A recent research paper, co-authored by more than 40 scientists from these leading AI labs, highlights a growing issue that threatens transparency in AI systems. Today, many models are capable of sharing their thought process in a human-readable way, often by walking through problems step by step using natural language.
This “chain-of-thought” reasoning is not just useful it’s essential. It allows researchers to spot potential issues in a model’s behavior, identify safety risks early, and better understand how and why decisions are being made.
As the paper points out, when models make strange or potentially dangerous choices, it is often their internal reasoning written in plain English that reveals the problem before it becomes a real-world issue. This kind of visibility has effectively served as an early warning system for AI safety.
However, this transparency may be at risk. As AI systems grow more powerful and training methods become more outcome-driven, models could begin to abandon the practice of thinking in language altogether.

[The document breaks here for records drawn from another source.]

[GGA-PBEsol] low-cristobalite SiO2(101) (single-silanol coverage: 4.9 nm⁻²), band of the Si-O stretch of OH bonded to Si (mixed with the motion of the slab's own bonds; bend of OH bonded to Si; 3 modes per cell) at the reacting site after the step Hf-O-H* + HfCl4 → Hf-O-HfCl3* + HCl (earlier: HfCl4 binds at O-H and loses Cl as HCl, then H2O replaces the grafted group's Cl with OH, releasing HCl (three times)), 1.6 nm² cell (remark: not checked against measurements; the product may have lower forms; rough, from few k-points): infrared intensity (per cell, summed over both in-plane directions) = 130 km/mol
[rev-vdW-DF2] OH/H-terminated Ge(100)-(2×1) (one of each per dimer, all OH on the same side of the dimer row), band of the Ge-H stretch of GeH bonded to three Ge (one mode per cell) at the reacting site after the step O-H* + MoO2Cl2 → O-MoO2Cl* + HCl, 1.3 nm² cell (remark: not checked against measurements; the product may have lower forms): infrared intensity (per cell, field normal to the surface) = 2.4 km/mol
[rev-vdW-DF2] AlN(10-10), with one NH2 on each top Al and one H on each top N, band of the symmetric N-C stretch of CH3 bonded to N (mixed with the rock of CH3 bonded to N; 3 modes per cell) at the reacting site after the step N-H* + Hf(NMe2)4 → N-Hf(NMe2)3* + HNMe2, 0.9 nm² cell (remark: not checked against measurements; the product may have lower forms): infrared intensity (per cell, field normal to the surface) = 70 km/mol
[r2SCAN+rVV10] pristine α-Al2O3(0001), band of the Si-O stretch of O bonded to three Al and Si (mixed with the skeletal bend at Al bonded to six O; symmetric Al-O stretch of O bonded to three Al and Si; one mode per cell) at the reacting site after the step SiMe3(NMe2) → SiMe3* + NMe2*, 1.4 nm² cell (remark: not checked against measurements; the product may have lower forms; less sure, as it couples to atoms that were held): infrared intensity (per cell, field normal to the surface) = 150 km/mol
[rev-vdW-DF2] amorphous Si3N4 surface carrying 4.3 × 10¹⁴ NH2/cm² and 4.3 × 10¹⁴ NH/cm², band of the Si-N stretch of NH2 bonded to Si (mixed with the motion of the slab's own bonds; wag of NH2 bonded to Si; 6 modes per cell), 1.2 nm² cell (remark: not checked against measurements; one small patch, and a learned potential made the glass): infrared intensity (per cell, field normal to the surface) = 130 km/mol
[r2SCAN+rVV10] clean Si(111)-2×2 with adatoms, band of the Si-Cl stretch of Cl bonded to Si (2 modes per cell) at the reacting site after the step SiH2Cl2(g) → SiH2Cl* + Cl* (at an adatom and the nearest rest atom (bare Si and bare Si)), 1.5 nm² cell (remark: not checked against measurements; this method's intensities are noisy on Si and Ge, and weak ones by twofold or more; the product may have lower forms): infrared intensity (per cell, field normal to the surface) = 74 km/mol
[rev-vdW-DF2] fluorinated β-Ga2O3(010), with 2.9 terminal F and 8.7 bridging F per nm², band of the Ga-F stretch of F bonded to Ga (4 modes per cell), 1.4 nm² cell (remark: not checked against measurements): infrared intensity (per cell, field normal to the surface) = 120 km/mol
[GGA-PBEsol] clean Si0.75Ge0.25(001)-2×1, band of the antisymmetric stretch of H bonded to two Si (one mode per cell) at the reacting site after the step Si2H6(g) → Si2H5* + H* (at the two atoms of one dimer (bare Si and bare Si)), 2.4 nm² cell (remark: not checked against measurements; the product may have lower forms; rough, from few k-points): infrared intensity (per cell, summed over both in-plane directions) = 800 km/mol
[r2SCAN+rVV10] a-HfO2 with 6.7 surface OH sites per nm², band of the O-H stretch of OH bonded to Hf (one mode per cell), 1.2 nm² cell (remark: not checked against measurements; one small patch, and a learned potential made the glass): infrared intensity (per cell, field normal to the surface) = 5.1 km/mol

Instead of explaining their thoughts, future systems might shift toward faster, less interpretable methods. Researchers are already seeing signs that some models are dropping English in favor of obscure shortcuts, even developing reasoning systems that operate entirely in abstract mathematical space completely inaccessible to human understanding.

The researchers involved in the study emphasize that they are not calling for an end to progress. But they are urging the AI community to act now to protect transparency. If developers continue down a path that prioritizes results over reasoning, the window into machine thinking may close permanently. And once it does, we lose not just insight, but control.

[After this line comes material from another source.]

First-principles data

- zinc-blende GeSi, Cr_Si: r²SCAN nearest-neighbor Cr-Ge distance (charge state 0) 2.43 Å, off-center displacement of Cr (charge state 0) 0.14 Å, nearest-neighbor Cr-Ge distance (charge state -1) 2.42 Å, off-center displacement of Cr (charge state -1) 0.04 Å
- α-germanium, Cr_Ge: r²SCAN nearest-neighbor Cr-Ge distance (charge state 0) 2.44 Å, off-center displacement of Cr (charge state 0) 0.14 Å, nearest-neighbor Cr-Ge distance (charge state -1) 2.42 Å, off-center displacement of Cr (charge state -1) 0.02 Å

They argue for the need to maintain and even strengthen our ability to monitor and evaluate how AI models arrive at their conclusions. That means building tools to track reasoning more reliably, creating standardized methods for transparency testing, and making conscious choices about which designs to advance. Otherwise, the field could find itself with ultra-powerful systems that are effectively black boxes, machines whose decisions shape the world, but whose logic remains a mystery.
The researchers’ message is urgent but clear: If AI stops explaining itself, we lose one of the last meaningful ways to keep it aligned with human values. Without transparency, oversight becomes nearly impossible. And in a world where AI influences everything from business to politics to personal decisions, that’s a risk we may not be able to afford.